Jeff Nichols has been steadily turning out films that prove to be fascinating contributions to the cinematic landscape. From Mud through Take Shelter and this year's Midnight Special he's used his not-so-secret weapon (Michael Shannon) to create complex, riveting portrayals that show heightened reality.
With Loving Nichols has dialed the intensity down to a slow, quiet burn, making his gifts as a filmmaker even more acute. The story of a couple in Virginia who committed the crime of falling in love despite their different racial backgrounds is told as quietly as a murmur, as powerful and lyrically as an epic poem. It's a film whose tonality matches the affections of its leads, never even hinting at histrionics or cinematic bravado.
Based in part on Nancy Buirski's 2011 documentary The Loving Story, the film revolves around Mildred (Ruth Negga) and Joel Edgerton (Richard) and how their relationship inadvertently becomes the stuff of political and legal fodder. Marton Csokas plays a stalwart sheriff free from the overt pandering of such roles, but one still committed to upholding the laws on the books. Nick Kroll plays a young ACLU lawyer over his head, whose commitment to justice is at times hampered by seeing the Lovings as case precedent rather than human beings.
Then there's Shannon, whose brief appearance as a Life Magazine photographer is a wonderful cameo, lifting that scene with a quiet fortitude only matched by the sweetness of the couple that he's photographing.
The film is no hagiography, nor is it didactic and dry. It uses its form to articulately beautifully the content, that the affection for two people is only poisoned by those that wish to interfere. The hurricane may surround them, but for these two individuals the goal isn't to change the law or the world, but to be simply left in piece to snuggle on a couch without prejudice or interference.
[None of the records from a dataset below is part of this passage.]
{"compound": "orthorhombic SnCdAg2Se2S2", "space_group": "#42", "system": "strontium on the silver site (Sr_Ag), growth conditions most conducive to defect formation", "method": "r2SCAN+rVV10 with HSE06 band edges", "formation energy E_f of the defect with charge +1 for a Fermi level at the top of the valence band [eV]": 0.80, "formation energy E_f of the defect with charge 0 for a Fermi level at the top of the valence band [eV]": 1.69, "formation energy E_f of the defect with charge -1 for a Fermi level at the top of the valence band [eV]": 3.24}
{"compound": "zinc(II) oxide", "system": "vacancy on the oxygen sublattice adjacent to an interstitial hydrogen atom (V_O–H_i)", "method": "HSE06", "remark": "the atom fills the vacancy", "(3+/1+) transition level above the valence band [eV]": 0.87, "(3+/1+) transition level below the conduction band [eV]": 1.66}
{"compound": "Bi2Te2Se0.4S0.6", "space_group": "#166", "system": "substitutionally disordered alloy", "method": "r2SCAN+rVV10", "mixing energy per atom (ΔE_mix) [meV per atom]": 1.9, "interaction parameter Ω [eV per shared site]": 0.039, "ρ_calc [g/cm3]": 7.44, "deviation from Vegard's law, (V − V_Vegard)/V_Vegard [%]": -0.2}
{"compound": "monoclinic ordered AgGaSe1.5S0.5", "space_group": "#5", "system": "nitrogen on the sulfur site (N_S)", "method": "r2SCAN with HSE06 band edges", "(0/1-) acceptor level above the valence band [eV]": 0.53, "(0/1-) acceptor level below the conduction band [eV]": 1.11}
{"compound": "tetragonal Mo2WO6", "space_group": "#136", "method": "r2SCAN+U", "W–O nearest-neighbor distance [Å]": 1.92, "Mo–O nearest-neighbor distance [Å]": 2.10}
{"compound": "hexagonal MoW2Se6", "space_group": "#187", "system": "self-trapped electron polaron", "method": "r2SCAN+rVV10", "remark": "no self-trapped carrier was found", "energy gain of the trapped state over the delocalized state [eV]": 0.00}
{"compound": "antifluorite potassium hexachloroplatinate(IV)", "system": "(331) surface, terminated by 2 Cl (out of KCl3) over KCl (out of KCl3) and Pt", "method": "r2SCAN+rVV10", "energy of filled surface states above the top of the valence band [eV]": 0.23, "azimuthally averaged tensile surface stress [N/m]": 0.0}
{"compound": "SrBi2Ta2O9", "space_group": "Aea2", "system": "Bi vacancy, in the growth that favours it most", "method": "r2SCAN with HSE06 band edges", "remark": "By its imaginary polar vibration the perfect crystal would distort at 0 K, and these numbers are for the undistorted form", "formation energy ΔE_f with the Fermi level at the center of the bandgap [eV]": 2.85}
{"compound": "orthorhombic gallium sesquisulfide", "space_group": "#44", "system": "tin on the gallium site (Sn_Ga)", "method": "r2SCAN with HSE06 band edges", "emission FWHM at 300 K for hole capture in charge state 0 [eV]": 0.52}
{"compound": "Ca4HfN4", "space_group": "P-1", "system": "(01-1) surface, ending in Ca over N, from the bulk band edges", "method": "HSE06", "conduction band minimum below the vacuum level [eV]": 0.64}
{"compound": "rhombohedral Ga5Sr6N (10-11) surface", "space_group": "#167", "system": "terminated by Ga over Sr, SrGa (out of Sr2Ga) and Sr", "method": "r2SCAN", "workfunction [eV]": 2.66}
{"compound": "Ag0.508Au0.492", "space_group": "#225", "system": "substitutionally disordered alloy", "method": "r2SCAN", "volume [Å^3/atom]": 17.4}
{"compound": "MgZn3S4", "space_group": "P-43m", "system": "Al on Zn's site", "method": "HSE06", "(1+/0) donor level above the valence band [eV]": 3.52, "(1+/0) donor level below the conduction band [eV]": 0.05}
{"compound": "tetragonal ordered Hf0.2Zr0.8C (101) surface", "space_group": "#139", "system": "terminated by half a plane of Zr over C, Zr, C and Hf", "method": "r2SCAN", "workfunction [eV]": 3.32}
{"compound": "orthorhombic silver copper sulfide", "space_group": "#63", "system": "interstitial sulfur (S_i), growth conditions most conducive to defect formation", "method": "r2SCAN with HSE06 band edges", "remark": "further charges may be stable", "formation energy ΔE_f with the Fermi level at the center of the bandgap [eV]": 1.26}
{"compound": "monoclinic Bi2Si2O7", "space_group": "#12", "system": "fluorine on the oxygen site (F_O), 8j position, fractional coordinates 0.25, 0.15, 0.25, at the defect's most favourable allowed chemical potentials", "method": "r2SCAN with HSE06 band edges", "remark": "further charges may be stable", "formation energy ΔE_f with the Fermi level at the center of the bandgap [eV]": -0.07}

The echoes of the case resonate decades later, as civil rights continue to be fought for. Some five decades on the story feels both ancient and present, as we cannot comprehend the vile restrictions of one group while others continue to fight for their own recognition. For the entire film I sat poised waiting for it to devolve into some Kevin Costner-style courtroom bash, with bold proclamations about liberty and a sweeping orchestral film. That film could be made, and Nichols admitted that much to me. Yet, blessedly, this is not that film. This is one where the justices are blurred out, where their actual disembodied voices call upon the lawyers, with the ramifications of the case on point rather than the machinations of the brash lawyers.
There may be no film more important this year, no performances more moving, no film more beautifully and poetically directed than Loving. It's a film of true splendour, patience and loveliness, a showcase of tremendous direction and performance that deserves to be the part of any serious discussion of this year's great films.